Education Secretary Charles Clarke said a Commons vote on the plans had been delayed until the New Year to allow time to address colleagues' concerns.
"In my opinion, we would have carried it before Christmas and we will carry it after Christmas," he told the BBC.
Mr Blair reportedly faced "frank questions" from backbenchers during the meeting in the Commons.
At prime minister's questions in the Commons, Mr Blair said Tory plans to scrap the fees would deny access to university to 460,000 young people.
But Mr Howard said: "Don't you realise quite how ridiculous you are beginning to look? If you won't listen to the people, why on earth should anyone listen to you?"
Clarke says it is "grossly unfair" to charge all students the same
He asked Mr Blair if he would scrap the plans if a majority of people asked him to in Labour's "big conversation".
The prime minister said: "Of course we will always listen to what people say. But what people are saying is we need to fund lifelong education."
As the prime minister attacked Tory plans, Mr Howard said that as a grammar school boy he would not take lessons from a public school boy on helping less privileged students get to university.
In heated exchanges, Mr Blair countered: "There are lots of people in this country who went neither to grammar schools, nor to public schools.
"Surely their interest is to be able to go to university and have the places available?"
Asked by Lib Dem leader Charles Kennedy whether the forthcoming vote on top-up fees amounted to a vote of confidence in his leadership, Mr Blair said: "Of course it is important for the government - all these votes are important to the government."
He has already admitted his authority is "on the line" over the vote.
And on Wednesday he promised to publish the education department's studies of the three other options for student funding - a graduate tax, a flat rate charge and raising income tax.
In the run-up to Christmas, Mr Clarke is to hold three meetings with Labour MPs to explain why he has rejected the alternatives to variable fees.
The Higher Education Bill will be published as soon as MPs return from their Christmas break.

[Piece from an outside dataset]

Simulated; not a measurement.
{"formula": "WSe2", "space_group": "P6_3/mmc", "property": "point defect", "of": {"defect": "Na on W's site"}, "method": {"name": "HSE06 supercell at one k-point, with the atoms relaxed from where r²SCAN+rVV10 left them after a search in PBEsol, and corrected for its size, with r²SCAN+rVV10's changes of energy in a larger supercell of 114 atoms", "program": "VASP 6.6.1, with our DFT code for the band gap and the permittivities, and pydefect 0.10.1 for the correction", "known_error": "This sort of defect wasn't checked systematically, but donors' levels deeper than 0.1 eV were 0.3 eV from measured ones on average, and anion vacancies' 0.5 eV; those tests had no larger supercell and no relaxation in the hybrid. This method failed a later check on impurities of many sorts, though it would have passed without the cases in Ge. It missed 11 of 52 measured levels, and we allowed at most a fifth. With each missed one put at a band edge, it was off by 17% of the gap on average, and a guess of mid-gap by 24%. That leaves out 54 more, which it hadn't settled or hadn't been run for. Of the 33 in hosts other than Ge it missed 2, and was off by 9%, against that guess's 24%."}, "notes": ["Charges from +1 to −3 were calculated, in a supercell of 54 atoms whose images lie 9.9 Å apart. There, at one mean-value k-point, away from Γ, VASP relaxed 22 defect structures with PBEsol, and then, with r²SCAN+rVV10, the best at each charge that the defect held. A relaxation stops, often at its first step in the second functional, once it is predicted to gain under 4 meV more in the first or 8 meV in the second, and that gain is counted. One that runs out of steps may have up to 50 meV left. The size correction (after Kumagai and Oba) uses a static permittivity of 6.4 to 14.6 by axis.", "This Na has no valence electron left to give once the defect's charge is −3, so at −1 the further holes are on the host's atoms. Only the nearest neighbours are listed, so longer bonds may be left out.", "The remaining notes are on the crystal's structure and ground state.", "The gap in r²SCAN+rVV10 is typically 20 to 30% too narrow, by our tests."], "caution": "Some of these results are doubtful; see the notes after them.", "structure": {"cell": {"a": 3.3, "c": 13.149}, "sites": [["W", "2c", "1/3", "2/3", 0.25], ["Se", "4f", "1/3", "2/3", 0.6233]], "relaxed_in": "r²SCAN+rVV10", "starting_structure": "a measured one from the Crystallography Open Database"}, "values": {"host_band_gap_eV": 1.52, "stable_charges": [0, -1, -2], "transition_levels": [{"charges": "0/-1", "above_valence_band_eV": 0.48, "below_conduction_band_eV": 1.04}, {"charges": "-1/-2", "above_valence_band_eV": 0.97, "below_conduction_band_eV": 0.55}], "capture_of_a_carrier": {"charge_before": -2, "captures": "hole", "zero_phonon_line_eV": 0.97, "relaxation_energy_eV": 0.08, "mean_phonon_energy_meV": null, "huang_rhys_factor": null, "classical_barrier_to_nonradiative_capture_eV": null, "emission_peak_if_radiative_eV": 0.89, "emission_width_at_300_K_eV": 0.15}}, "ground_state": {"method": "r²SCAN+rVV10", "program": "our DFT code", "energy_above_hull_meV_per_atom": 0, "magnetic_order": "none"}, "notes_on_the_results": {"notes": ["VASP then relaxed the perfect cell and five of the defect's structures in HSE06, on the same lattice but without dispersion forces. The perfect cell's atoms moved by up to 0.02 Å, which gained 0.13 eV, and the defect's structures were given the same moves beforehand. The valence-band top is the perfect cell's highest level, moved by r²SCAN's step from its k-point to the true top. The gap of 1.52 eV is HSE06's by our DFT code on r²SCAN's structure, plus the 0.02 eV by which relaxing widened it at the cell's k-point. These values leave out spin–orbit coupling, which narrows the ground state's gap by 0.08 eV.", "With r²SCAN+rVV10, VASP also relaxed the states that are stable or nearly so in a larger supercell, of 114 atoms whose images lie 14.4 Å apart, and corrected them likewise. That changed their energies by −0.10 eV at +1, −0.19 eV at 0, −0.14 eV at −1, −0.26 eV at −2 and −0.14 eV at −3. HSE06 wasn't run in that cell, and its energies at those charges are given the same changes. A still larger cell might move a level by up to as much again, either way.", "As the Fermi level rises through the gap, the defect's charge goes from 0 to −1, then −2. (0/−1) lies 0.48 eV above the valence-band top and 1.04 eV below the conduction-band bottom. (−1/−2) lies 0.97 eV above the valence-band top and 0.55 eV below the conduction-band bottom. No positive state was found to be stable in the gap (though the crossing (+1/0) lies only 0.17 eV inside the valence band).", "Counting from the valence-band top, the study from r²SCAN+rVV10's energies, in HSE06's gap of 1.50 eV on r²SCAN's structure, has (0/−1) at 0.47 eV; (−1/−2) at 0.91 eV.", "At a charge of −2, with one unpaired electron and 81% of the atoms' spin on five W, it has 6 Se at 2.66 Å, where W had 6 Se at 2.52 Å. At a charge of −1, it has 6 Se at 2.64 to 2.68 Å, where W had 6 Se at 2.52 Å. At a charge of 0, with one unpaired electron and 63% of the atoms' spin on three W, it has 6 Se at 2.65 to 2.68 Å, where W had 6 Se at 2.52 Å.", "The defect's own relaxation in HSE06 gained 0.02 eV at +1, 0.02 eV at 0, 0.01 eV at −1, 0.01 eV at −2 and 0.01 eV at −3.", "At a charge of −2 the defect can capture a hole from the valence-band top, which frees 0.97 eV. The atoms then move, by 2.2 amu^½ Å in mass-weighted distance, and give 0.08 eV to phonons, so the emission peaks at 0.89 eV. They relax too little within the cell for the phonons' energy to be told from noise, but by a classical estimate the band is 0.15 eV wide at half its height at 300 K. As it came, that energy is 18 meV, for a Huang–Rhys factor of 4.5, which is only for information. The two states' parabolas cross 2.4 eV up, which is the classical barrier to capture without light. Any error in HSE06's gap passes into these energies. With so little relaxation the barrier can't be told from noise either. In our one test, HSE06 put the emission of C in GaN 0.6 eV too low.", "In r²SCAN another spin lay about as low at a charge of −1 and −2. The hybrid wasn't run with that spin, so such a charge may be more stable than it seems here.", "The functionals r²SCAN+rVV10, HSE06 and DD-RSH-CAM agree that this defect can turn negative (an acceptor level), and that it is stable at a charge of 0, −1 and −2. A level counts here however deep it is, and needn't dope the crystal. Of the levels that can be compared, (0/−1) differs most: r²SCAN+rVV10, HSE06 and DD-RSH-CAM put it 31%, 32% and 34% of the way up their gaps, and differ by 3% of the gap. These results aren't independent: each hybrid starts from r²SCAN+rVV10's structures and spins and tries no other charge, and r²SCAN+rVV10 takes HSE06's band edges.", "Across a series of dopants on W's site in this crystal, r²SCAN+rVV10, HSE06 and DD-RSH-CAM mostly agree on the trend of the levels that all three give as values. Among 15 dopants, 109 pairs of those levels have the same charges and lie at least 5% of the gap apart in some functional, and all three put 108 of these pairs in the same order. That leaves out any level that one of them doesn't settle, on which they may agree less. On whether a dopant can turn positive, negative, both or neither anywhere in the gap, they agree for 13 of the 15 whose stable charges all three give."]}, "run_times": {"this_property": ["Our DFT code, r²SCAN single point, 2 runs (6 atoms): 4 s (363 k-points) and 6 s (98 k-points) on 4 vCPUs.", "Our DFT code, r²SCAN single point with band energies, 3 runs (6 atoms): from 4 s (98 k-points, bands at 27 k-points) to 15 s (243 k-points, bands at 4 k-points) on 4 vCPUs, summing to 28 s.", "Our DFT code, HSE06 single point with band energies (6 atoms, 128 k-points, bands at 3 k-points): 21 s on 16 vCPUs (AMD EPYC).", "Our DFT code, r²SCAN DFPT Γ-point phonons, permittivity and Born charges with their ground state (6 atoms, 128 k-points, further k-points of its own for the field's response): 44 s on 4 vCPUs (AMD EPYC 9R45).", "pydefect, finite-size charge corrections, 45 runs: 2 to 4 s each on 4 vCPUs, summing to 1.7 min.", "Its runs, timed or not, include those on the perfect crystal, and the semilocal search for the defect's structures."]}}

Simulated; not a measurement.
{"film": "TiSi2", "face": "C54-TiSi₂(111)", "precursor": "TiBr4", "co_reactants": ["SiH2I2"], "about": "A calculated cycle of thermal atomic layer deposition (ALD), in growth on one face of the film itself, so it says nothing of nucleation on another material. Its values are calculated, and use a measurement only where they say so. The precursor and the process may never have been tried, and volatility wasn't calculated. * marks an adsorbed species, (g) a gas and (s) a solid. Formulas show which atoms are joined, and no multiple bonds.", "caveat": "In rev-vdW-DF2's tests of this slab with Cl, CO and an adatom, a finer k-mesh than the energies' moved an energy of adsorption by up to 0.01 eV (1.1%), a wider cell (where the site was the same) by 0.006 eV (0.5%), and more held layers by 0.04 eV (3.5%), where the percentages are of those energies' mean size. The film is taken to be this form of the crystal, though it may grow in another, or be amorphous.", "series": ["Thermal ALD on C54-TiSi₂(111) with SiH2I2, in which the metal's precursor changes", "Thermal ALD on C54-TiSi₂(111) from TiBr4, in which the co-reactant changes", "Thermal ALD from TiBr4 and SiH2I2, in which the film or its face changes"], "conditions": "TiBr4 at 10 Pa for 2 s, then SiH2I2 at 100 Pa for 10 s, each followed by 5 s in vacuum.", "method": {"slab": "The slab was cut from the crystal at rev-vdW-DF2's lattice (a = 4.805, b = 8.267, c = 8.541 Å), and is 6.9 Å thick, with its lowest 42% of atoms held and Si outermost. In rev-vdW-DF2 it had the lowest surface energy of 26 endings of 9 low-index faces that aren't polar, each in its smallest cell, at chemical potentials midway between those of the film's equilibria with its two neighbouring solids.", "dft": "Plane-wave PAW DFT in our DFT code. Each adsorbed fragment and each step was calculated alone on a slab about 11 to 14 Å wide. Learned potentials proposed poses and paths, and rev-vdW-DF2 gave the structures and the adsorbates' harmonic vibrations. r²SCAN+rVV10, optB88-vdW and RPBE are single points on those. optB88-vdW is close kin to rev-vdW-DF2, so their agreement shows little. RPBE has no dispersion, and can leave a molecule unbound on those structures, which acts as a false barrier to its landing, so its kinetics means little for bulky precursors.", "network": "The steps were listed by rule: the loss of each ligand, the scissions of small fragments, chosen transfers of H and of ligands, and the ways to volatile products. A step outside that list may be faster. A metal complex or silane that any of our cycles doses is taken only in the pose in which it lands, even where a step makes it on the face. Some have a form that is lower by 0.2 to about 2 eV, so such a step can be far too slow.", "rates": "Harmonic transition-state theory, on the adsorbates' own modes less a saddle's lowest, with those under 50 cm⁻¹ raised to that, and ideal gases with their full entropy. There's no tunnelling, and equivalent paths count once. Diffusion and a molecule's landing in its adsorbed state are assumed to have no barrier. An atom joins or leaves a solid, with no barrier, as a bare adatom. On a flat face a lone one usually lies well above the solid, so the last ligand may leave more easily at a real step or island. A metal atom can also do so with one of the face's O, as at a kink, and in a further run with one halogen. Either can give etching, which may or may not be real. Where DFT's layers of a compound film's own elements, or of Al or Zn, gather into islands, atoms also pass straight between those and the solids, which can speed etching as well as growth, though a step's values are a lone adatom's. Other atoms first have to leave theirs.", "simulation": "Our own mean-field rate equations, with 15 sites a nm² and nothing fitted to measurements, ran from the clean face until the cycles repeated, or for 20 to 100 cycles. A longer run, or shorter time steps, can change an outcome, even one that isn't marked as still changing. By-products never return, one with a metal, Si or B but no C or H leaves no faster than its vapour pressure in that functional allows (where it isn't also a reactant, and the calculated solids and 100 Pa of O2 can make it up; RPBE's is often many powers of ten above the others', and can give false etching), and the face keeps its structure. In a cycle, residues stay on top and block the face, and a solid that their chemical potentials favour is only noted. The precursor was also run by itself, on the steps that all its cycles on this face share, and once more with its metal's carbides, nitrides, oxides and phosphides free to grow and one atomic layer of the film within reach. Any carbon of its own can also become graphite, with no barrier, in a third such run, and in no other. No other solid has a surface of its own, so the model can miss the growth of an oxide that ends a real window. The metal and each calculated compound of the film's two elements can grow, with no barrier to nucleation or to mixing, though a bare metal atom reaches a compound only through its pure solid, and one atomic layer of the earlier film can react in each cycle, or in the whole of a reactant's run by itself. Many windows rest on that depth: with four layers, the growth or the precursor used moved by over 10%, at the usual dose or a hundredfold one, at 59% of 1,936 points in compounds' windows in rev-vdW-DF2. Si or B that nothing takes up stays adsorbed, so its dose limits itself by assumption. A gas whose solids weren't calculated is assumed to have another halide's vapour pressure: TiI3 takes TiBr3's and TiI4 takes TiBr4's. In rev-vdW-DF2 at 300 °C, 37 pairs of one metal's like chlorides, bromides and iodides, of which at least one was under 100 Pa, differed by a mean 0.8 powers of ten (6% of the free energy of vaporisation), and Mo's and Rh's fluorides by up to 4.", "crowding": "A fragment's binding weakens as in DFT's layers of it, or of one with the same two or more atoms other than H, and steeply beyond the densest, which a small cell can make too sharp for a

Students are also stepping up their opposition to the plans with a national lobby of Parliament.
Between 100 and 200 people joined a The National Union of Students lobby of MPs at Westminster.
Mandy Telford, NUS president, told BBC News Online: "Rather than protesting, we are actually speaking to MPs so they are going to hear from their own constituents about how upset they are with the government's plans."
In a Commons debate on the Queen's Speech, Mr Clarke insisted variable fees were fair.
And he said there would be bursaries to ensure access was down to talent, not the ability to pay.
As a result of the proposals, Cambridge University had suggested one in three students could get £4,000 a year in bursaries, he said.
Earlier, Mr Clarke laid out what was at stake on the fees issue.
"This proposal is at the heart of building a competitive economy in a very competitive world which must be based on investing in the skills and talents of our people," he told BBC Radio 4's Today programme.
"If we fail to get it through, our authority in identifying that challenge is very substantially weakened."
Ministers point to the backing of university chiefs, who say they need to fill an £8bn funding shortfall.
But the Commons debate saw more criticism, with ministerial aide Colin Pickthall saying the plans were "neither desirable
The MP would have to resign as the foreign secretary's aide if he joined the rebel vote.